EXERCISE INSTRUCTIONS>
Below is some data. Retype exactly the lines starting at the one with "monoclinic ZnGePAs [Cc]" and ending at the one with "substitution energy: 0.1 eV".

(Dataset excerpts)
╔══
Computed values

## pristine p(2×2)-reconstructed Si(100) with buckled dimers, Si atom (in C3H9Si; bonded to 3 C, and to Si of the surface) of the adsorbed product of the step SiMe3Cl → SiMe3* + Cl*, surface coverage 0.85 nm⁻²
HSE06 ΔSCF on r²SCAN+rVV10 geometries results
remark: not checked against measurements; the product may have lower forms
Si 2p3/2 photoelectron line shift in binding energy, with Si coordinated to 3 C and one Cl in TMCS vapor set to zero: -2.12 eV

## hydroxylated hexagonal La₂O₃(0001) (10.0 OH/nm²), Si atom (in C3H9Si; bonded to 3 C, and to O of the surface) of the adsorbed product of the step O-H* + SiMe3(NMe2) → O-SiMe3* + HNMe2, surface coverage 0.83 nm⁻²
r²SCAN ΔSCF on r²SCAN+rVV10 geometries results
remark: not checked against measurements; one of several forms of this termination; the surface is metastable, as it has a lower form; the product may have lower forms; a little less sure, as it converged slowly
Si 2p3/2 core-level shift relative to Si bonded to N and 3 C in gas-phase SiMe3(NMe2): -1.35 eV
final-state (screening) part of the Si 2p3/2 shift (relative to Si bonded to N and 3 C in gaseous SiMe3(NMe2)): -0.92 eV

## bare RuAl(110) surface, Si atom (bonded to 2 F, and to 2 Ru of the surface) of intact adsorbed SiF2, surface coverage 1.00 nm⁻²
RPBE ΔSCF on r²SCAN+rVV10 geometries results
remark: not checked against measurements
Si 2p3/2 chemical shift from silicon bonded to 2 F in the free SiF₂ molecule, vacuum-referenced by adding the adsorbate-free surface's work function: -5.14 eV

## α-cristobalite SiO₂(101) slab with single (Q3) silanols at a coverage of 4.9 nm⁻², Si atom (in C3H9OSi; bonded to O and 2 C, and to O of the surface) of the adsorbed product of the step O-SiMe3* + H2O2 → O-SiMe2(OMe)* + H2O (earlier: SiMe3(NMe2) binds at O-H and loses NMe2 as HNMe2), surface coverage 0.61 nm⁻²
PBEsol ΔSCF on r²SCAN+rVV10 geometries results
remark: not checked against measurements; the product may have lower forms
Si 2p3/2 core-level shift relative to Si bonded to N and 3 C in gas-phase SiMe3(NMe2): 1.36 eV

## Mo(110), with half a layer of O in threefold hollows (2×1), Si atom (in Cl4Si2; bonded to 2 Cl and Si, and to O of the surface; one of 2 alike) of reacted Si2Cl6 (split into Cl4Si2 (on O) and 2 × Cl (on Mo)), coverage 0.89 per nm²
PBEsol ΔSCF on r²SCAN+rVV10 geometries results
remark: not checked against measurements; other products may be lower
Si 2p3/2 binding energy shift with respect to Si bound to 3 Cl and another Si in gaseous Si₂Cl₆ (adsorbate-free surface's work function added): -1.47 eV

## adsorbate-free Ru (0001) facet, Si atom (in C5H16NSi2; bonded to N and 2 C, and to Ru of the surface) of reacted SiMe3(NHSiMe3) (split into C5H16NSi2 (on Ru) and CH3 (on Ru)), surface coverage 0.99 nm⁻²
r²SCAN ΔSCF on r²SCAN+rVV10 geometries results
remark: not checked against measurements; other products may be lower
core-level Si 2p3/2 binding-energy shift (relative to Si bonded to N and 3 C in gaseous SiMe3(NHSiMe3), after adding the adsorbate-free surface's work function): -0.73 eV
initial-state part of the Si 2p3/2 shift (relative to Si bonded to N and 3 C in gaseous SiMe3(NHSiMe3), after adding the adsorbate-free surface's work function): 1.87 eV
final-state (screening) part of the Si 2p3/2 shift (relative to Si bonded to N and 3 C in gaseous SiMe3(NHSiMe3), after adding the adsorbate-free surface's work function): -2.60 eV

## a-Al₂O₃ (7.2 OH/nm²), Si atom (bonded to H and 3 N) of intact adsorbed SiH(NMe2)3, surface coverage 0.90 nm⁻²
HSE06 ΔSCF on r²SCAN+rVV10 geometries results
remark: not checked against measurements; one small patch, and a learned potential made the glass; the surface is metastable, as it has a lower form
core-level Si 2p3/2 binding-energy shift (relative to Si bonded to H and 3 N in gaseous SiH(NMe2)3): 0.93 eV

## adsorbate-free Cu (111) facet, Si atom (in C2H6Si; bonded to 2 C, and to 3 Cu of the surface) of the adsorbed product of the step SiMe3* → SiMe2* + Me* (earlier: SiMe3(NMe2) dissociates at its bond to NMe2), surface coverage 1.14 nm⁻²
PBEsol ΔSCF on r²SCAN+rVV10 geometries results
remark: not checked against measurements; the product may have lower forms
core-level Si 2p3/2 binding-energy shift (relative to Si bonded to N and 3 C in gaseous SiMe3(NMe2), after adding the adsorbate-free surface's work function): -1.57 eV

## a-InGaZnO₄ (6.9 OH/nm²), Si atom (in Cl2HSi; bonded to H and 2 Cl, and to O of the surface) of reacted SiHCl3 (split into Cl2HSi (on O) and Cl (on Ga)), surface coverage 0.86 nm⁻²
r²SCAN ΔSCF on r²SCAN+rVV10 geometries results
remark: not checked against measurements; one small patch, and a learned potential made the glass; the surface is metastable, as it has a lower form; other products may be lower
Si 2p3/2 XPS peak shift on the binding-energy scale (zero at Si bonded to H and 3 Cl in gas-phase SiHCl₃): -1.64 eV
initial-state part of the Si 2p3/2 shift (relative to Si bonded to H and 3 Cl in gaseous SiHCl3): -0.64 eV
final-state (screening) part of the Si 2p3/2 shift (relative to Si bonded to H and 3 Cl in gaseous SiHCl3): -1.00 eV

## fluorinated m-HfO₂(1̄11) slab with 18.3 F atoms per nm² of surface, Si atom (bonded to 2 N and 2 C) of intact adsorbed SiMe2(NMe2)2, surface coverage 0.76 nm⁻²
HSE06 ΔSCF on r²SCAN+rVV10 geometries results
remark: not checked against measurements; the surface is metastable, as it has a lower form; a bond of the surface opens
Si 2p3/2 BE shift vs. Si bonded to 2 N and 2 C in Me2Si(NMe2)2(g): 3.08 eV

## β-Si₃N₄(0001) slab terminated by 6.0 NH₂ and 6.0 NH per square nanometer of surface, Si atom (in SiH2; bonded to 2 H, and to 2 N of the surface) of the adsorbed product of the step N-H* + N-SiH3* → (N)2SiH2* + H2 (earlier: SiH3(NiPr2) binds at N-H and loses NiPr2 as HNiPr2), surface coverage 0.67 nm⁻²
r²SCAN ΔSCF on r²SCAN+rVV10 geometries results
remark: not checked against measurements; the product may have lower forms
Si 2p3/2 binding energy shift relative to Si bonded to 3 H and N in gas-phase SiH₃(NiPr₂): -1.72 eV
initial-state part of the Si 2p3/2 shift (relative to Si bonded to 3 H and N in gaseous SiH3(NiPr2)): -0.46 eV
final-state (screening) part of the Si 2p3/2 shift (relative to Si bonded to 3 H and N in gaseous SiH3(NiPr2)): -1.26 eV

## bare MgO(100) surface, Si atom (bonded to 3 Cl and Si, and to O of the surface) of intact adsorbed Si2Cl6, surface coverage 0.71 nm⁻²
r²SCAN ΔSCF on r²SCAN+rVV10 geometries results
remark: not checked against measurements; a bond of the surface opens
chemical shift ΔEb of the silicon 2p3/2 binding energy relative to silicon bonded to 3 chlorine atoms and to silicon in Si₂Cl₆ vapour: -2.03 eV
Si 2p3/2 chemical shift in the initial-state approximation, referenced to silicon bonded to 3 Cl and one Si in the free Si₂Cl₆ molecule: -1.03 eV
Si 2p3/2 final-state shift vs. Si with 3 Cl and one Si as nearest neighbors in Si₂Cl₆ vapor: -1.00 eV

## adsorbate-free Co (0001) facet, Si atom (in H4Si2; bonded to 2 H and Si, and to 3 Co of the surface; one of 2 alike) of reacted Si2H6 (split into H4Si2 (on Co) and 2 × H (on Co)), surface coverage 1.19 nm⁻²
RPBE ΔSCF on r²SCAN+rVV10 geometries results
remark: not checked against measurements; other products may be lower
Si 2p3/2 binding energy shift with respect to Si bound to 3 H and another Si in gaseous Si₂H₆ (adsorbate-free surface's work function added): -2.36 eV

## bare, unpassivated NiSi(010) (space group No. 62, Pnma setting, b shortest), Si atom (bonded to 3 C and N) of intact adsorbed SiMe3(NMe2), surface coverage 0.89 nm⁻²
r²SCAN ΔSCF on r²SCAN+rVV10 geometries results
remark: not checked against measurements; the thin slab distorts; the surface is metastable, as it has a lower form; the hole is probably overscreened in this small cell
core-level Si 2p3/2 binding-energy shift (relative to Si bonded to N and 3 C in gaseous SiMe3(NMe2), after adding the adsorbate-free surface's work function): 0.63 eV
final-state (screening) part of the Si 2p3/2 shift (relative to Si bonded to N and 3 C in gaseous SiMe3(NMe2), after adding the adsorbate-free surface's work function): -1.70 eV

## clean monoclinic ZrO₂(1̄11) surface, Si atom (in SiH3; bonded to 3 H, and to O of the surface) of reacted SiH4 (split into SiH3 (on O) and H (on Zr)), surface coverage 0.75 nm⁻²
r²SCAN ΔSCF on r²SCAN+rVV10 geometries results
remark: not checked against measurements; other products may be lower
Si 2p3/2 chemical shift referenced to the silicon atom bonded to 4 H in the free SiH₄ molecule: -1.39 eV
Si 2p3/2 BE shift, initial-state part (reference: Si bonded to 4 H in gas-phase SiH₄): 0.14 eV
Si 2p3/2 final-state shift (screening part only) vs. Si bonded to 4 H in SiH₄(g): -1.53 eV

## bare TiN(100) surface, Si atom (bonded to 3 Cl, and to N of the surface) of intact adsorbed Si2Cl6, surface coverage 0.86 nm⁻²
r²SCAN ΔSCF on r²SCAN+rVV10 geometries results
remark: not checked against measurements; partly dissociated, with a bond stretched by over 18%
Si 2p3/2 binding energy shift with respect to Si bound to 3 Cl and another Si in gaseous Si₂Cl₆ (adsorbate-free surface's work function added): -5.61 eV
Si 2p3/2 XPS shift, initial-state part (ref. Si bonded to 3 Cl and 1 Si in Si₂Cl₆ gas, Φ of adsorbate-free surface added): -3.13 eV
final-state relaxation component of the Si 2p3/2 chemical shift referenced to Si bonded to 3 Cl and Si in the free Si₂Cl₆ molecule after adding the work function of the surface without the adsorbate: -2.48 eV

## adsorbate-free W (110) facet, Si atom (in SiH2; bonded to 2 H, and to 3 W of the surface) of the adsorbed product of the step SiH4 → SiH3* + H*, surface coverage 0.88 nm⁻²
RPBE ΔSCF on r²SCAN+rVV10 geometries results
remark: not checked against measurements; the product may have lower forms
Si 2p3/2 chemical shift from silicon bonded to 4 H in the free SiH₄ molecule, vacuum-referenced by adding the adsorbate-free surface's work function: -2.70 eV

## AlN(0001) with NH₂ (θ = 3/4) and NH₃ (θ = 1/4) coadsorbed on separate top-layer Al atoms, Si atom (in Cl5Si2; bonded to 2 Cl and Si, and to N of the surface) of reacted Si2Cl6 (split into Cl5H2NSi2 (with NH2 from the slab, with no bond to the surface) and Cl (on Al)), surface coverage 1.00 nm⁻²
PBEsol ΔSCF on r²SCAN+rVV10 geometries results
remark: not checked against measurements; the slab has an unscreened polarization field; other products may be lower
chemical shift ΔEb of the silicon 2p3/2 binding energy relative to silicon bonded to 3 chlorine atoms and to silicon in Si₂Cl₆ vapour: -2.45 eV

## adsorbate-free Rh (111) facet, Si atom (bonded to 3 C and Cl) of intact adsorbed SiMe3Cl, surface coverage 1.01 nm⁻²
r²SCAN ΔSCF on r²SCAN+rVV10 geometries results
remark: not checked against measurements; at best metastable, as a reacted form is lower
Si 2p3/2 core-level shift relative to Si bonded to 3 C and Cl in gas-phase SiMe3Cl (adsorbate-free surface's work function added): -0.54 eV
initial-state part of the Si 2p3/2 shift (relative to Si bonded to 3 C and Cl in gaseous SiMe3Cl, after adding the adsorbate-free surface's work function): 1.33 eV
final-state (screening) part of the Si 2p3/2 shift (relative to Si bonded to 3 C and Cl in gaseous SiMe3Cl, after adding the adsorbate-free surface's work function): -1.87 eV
╚══
╔══
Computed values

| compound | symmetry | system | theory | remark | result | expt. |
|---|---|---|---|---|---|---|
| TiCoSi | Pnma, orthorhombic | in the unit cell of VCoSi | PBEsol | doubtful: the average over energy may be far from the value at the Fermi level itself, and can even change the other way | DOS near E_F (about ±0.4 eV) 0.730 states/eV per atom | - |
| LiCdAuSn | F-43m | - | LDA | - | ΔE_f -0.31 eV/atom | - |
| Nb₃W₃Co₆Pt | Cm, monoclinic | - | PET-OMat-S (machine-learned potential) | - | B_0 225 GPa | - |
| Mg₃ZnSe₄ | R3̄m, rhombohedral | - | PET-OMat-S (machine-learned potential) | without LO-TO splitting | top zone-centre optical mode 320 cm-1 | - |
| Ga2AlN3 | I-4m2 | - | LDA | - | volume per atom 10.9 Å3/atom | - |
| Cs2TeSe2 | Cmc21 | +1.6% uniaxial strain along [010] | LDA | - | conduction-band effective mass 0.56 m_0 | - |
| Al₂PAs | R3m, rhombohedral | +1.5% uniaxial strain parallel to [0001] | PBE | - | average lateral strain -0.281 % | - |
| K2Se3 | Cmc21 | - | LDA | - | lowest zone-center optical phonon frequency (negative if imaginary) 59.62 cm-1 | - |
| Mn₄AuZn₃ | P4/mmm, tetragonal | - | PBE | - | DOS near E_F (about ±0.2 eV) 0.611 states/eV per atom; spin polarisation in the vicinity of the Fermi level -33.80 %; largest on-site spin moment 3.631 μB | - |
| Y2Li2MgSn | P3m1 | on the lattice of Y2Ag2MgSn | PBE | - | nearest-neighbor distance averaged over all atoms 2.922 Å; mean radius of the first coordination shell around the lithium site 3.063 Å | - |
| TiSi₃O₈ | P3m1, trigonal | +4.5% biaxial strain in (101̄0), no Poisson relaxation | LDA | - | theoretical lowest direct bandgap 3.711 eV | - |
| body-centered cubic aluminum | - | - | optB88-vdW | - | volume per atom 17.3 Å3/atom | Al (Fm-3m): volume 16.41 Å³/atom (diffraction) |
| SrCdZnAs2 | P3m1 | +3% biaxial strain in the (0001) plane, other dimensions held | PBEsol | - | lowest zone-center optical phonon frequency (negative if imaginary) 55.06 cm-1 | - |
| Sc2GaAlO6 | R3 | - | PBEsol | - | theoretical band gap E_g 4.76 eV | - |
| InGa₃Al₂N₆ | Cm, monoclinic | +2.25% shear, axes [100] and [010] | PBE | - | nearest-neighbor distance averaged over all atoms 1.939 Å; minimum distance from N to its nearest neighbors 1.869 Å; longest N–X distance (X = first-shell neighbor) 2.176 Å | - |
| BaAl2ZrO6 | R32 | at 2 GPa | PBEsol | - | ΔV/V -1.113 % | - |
╚══
╔══
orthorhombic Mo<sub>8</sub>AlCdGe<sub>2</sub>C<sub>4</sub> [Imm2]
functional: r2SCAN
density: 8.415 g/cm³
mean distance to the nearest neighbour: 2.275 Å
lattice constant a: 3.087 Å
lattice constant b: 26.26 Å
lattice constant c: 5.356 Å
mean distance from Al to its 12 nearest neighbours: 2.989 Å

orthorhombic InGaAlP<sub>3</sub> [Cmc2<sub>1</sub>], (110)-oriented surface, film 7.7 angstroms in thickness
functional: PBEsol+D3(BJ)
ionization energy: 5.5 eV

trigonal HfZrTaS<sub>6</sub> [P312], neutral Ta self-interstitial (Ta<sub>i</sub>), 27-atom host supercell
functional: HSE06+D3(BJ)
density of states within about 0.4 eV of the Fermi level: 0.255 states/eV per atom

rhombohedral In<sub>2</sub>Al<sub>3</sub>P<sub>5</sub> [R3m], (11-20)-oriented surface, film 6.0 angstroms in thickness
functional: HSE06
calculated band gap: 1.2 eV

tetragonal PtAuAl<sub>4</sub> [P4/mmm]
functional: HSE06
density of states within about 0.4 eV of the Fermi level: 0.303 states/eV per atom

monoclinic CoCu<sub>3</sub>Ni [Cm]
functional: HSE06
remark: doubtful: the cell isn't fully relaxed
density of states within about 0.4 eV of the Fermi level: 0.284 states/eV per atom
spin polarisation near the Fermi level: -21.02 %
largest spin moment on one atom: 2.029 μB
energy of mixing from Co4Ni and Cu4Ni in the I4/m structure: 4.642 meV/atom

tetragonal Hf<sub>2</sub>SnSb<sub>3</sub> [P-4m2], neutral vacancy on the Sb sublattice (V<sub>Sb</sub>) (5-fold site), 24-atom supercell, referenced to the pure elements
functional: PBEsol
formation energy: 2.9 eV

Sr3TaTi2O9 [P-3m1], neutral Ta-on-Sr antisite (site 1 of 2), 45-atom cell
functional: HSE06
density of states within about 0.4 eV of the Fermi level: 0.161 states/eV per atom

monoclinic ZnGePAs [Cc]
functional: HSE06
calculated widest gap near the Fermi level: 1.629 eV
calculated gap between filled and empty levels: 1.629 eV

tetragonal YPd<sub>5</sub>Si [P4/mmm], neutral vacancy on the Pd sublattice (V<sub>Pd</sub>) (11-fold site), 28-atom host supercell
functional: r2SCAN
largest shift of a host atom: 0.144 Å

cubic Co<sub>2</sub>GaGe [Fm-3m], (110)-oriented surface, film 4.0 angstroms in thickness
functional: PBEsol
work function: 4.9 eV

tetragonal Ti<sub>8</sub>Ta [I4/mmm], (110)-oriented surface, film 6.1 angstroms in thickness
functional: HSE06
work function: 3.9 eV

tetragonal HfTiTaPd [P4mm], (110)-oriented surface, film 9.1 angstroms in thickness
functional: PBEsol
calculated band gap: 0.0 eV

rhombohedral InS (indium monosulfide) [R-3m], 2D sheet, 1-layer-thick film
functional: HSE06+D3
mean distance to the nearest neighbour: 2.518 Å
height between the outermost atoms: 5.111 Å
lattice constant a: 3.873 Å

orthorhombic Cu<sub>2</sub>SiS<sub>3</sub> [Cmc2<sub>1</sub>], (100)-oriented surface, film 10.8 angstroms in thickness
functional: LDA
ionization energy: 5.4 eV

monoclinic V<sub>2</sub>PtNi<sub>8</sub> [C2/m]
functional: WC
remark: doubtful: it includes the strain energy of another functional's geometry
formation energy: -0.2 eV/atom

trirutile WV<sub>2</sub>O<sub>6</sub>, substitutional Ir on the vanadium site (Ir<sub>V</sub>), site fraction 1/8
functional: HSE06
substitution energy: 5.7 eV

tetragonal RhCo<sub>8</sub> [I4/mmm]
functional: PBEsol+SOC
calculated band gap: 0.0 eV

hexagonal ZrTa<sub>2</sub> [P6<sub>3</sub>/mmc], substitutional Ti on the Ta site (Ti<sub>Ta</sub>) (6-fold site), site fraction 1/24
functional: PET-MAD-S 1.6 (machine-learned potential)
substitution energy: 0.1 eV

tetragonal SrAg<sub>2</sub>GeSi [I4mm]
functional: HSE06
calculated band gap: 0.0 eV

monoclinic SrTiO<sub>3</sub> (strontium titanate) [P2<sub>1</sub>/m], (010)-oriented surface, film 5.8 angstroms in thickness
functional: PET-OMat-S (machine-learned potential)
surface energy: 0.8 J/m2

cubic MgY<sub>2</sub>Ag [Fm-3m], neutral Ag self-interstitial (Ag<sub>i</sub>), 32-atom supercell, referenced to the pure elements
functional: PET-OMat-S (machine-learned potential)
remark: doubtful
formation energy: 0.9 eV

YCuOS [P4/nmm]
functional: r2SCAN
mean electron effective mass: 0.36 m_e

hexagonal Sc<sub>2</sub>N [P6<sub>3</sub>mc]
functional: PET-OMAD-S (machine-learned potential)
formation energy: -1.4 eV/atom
╚══
TASK RESULT>
monoclinic ZnGePAs [Cc]
functional: HSE06
calculated widest gap near the Fermi level: 1.629 eV
calculated gap between filled and empty levels: 1.629 eV

tetragonal YPd<sub>5</sub>Si [P4/mmm], neutral vacancy on the Pd sublattice (V<sub>Pd</sub>) (11-fold site), 28-atom host supercell
functional: r2SCAN
largest shift of a host atom: 0.144 Å

cubic Co<sub>2</sub>GaGe [Fm-3m], (110)-oriented surface, film 4.0 angstroms in thickness
functional: PBEsol
work function: 4.9 eV

tetragonal Ti<sub>8</sub>Ta [I4/mmm], (110)-oriented surface, film 6.1 angstroms in thickness
functional: HSE06
work function: 3.9 eV

tetragonal HfTiTaPd [P4mm], (110)-oriented surface, film 9.1 angstroms in thickness
functional: PBEsol
calculated band gap: 0.0 eV

rhombohedral InS (indium monosulfide) [R-3m], 2D sheet, 1-layer-thick film
functional: HSE06+D3
mean distance to the nearest neighbour: 2.518 Å
height between the outermost atoms: 5.111 Å
lattice constant a: 3.873 Å

orthorhombic Cu<sub>2</sub>SiS<sub>3</sub> [Cmc2<sub>1</sub>], (100)-oriented surface, film 10.8 angstroms in thickness
functional: LDA
ionization energy: 5.4 eV

monoclinic V<sub>2</sub>PtNi<sub>8</sub> [C2/m]
functional: WC
remark: doubtful: it includes the strain energy of another functional's geometry
formation energy: -0.2 eV/atom

trirutile WV<sub>2</sub>O<sub>6</sub>, substitutional Ir on the vanadium site (Ir<sub>V</sub>), site fraction 1/8
functional: HSE06
substitution energy: 5.7 eV

tetragonal RhCo<sub>8</sub> [I4/mmm]
functional: PBEsol+SOC
calculated band gap: 0.0 eV

hexagonal ZrTa<sub>2</sub> [P6<sub>3</sub>/mmc], substitutional Ti on the Ta site (Ti<sub>Ta</sub>) (6-fold site), site fraction 1/24
functional: PET-MAD-S 1.6 (machine-learned potential)
substitution energy: 0.1 eV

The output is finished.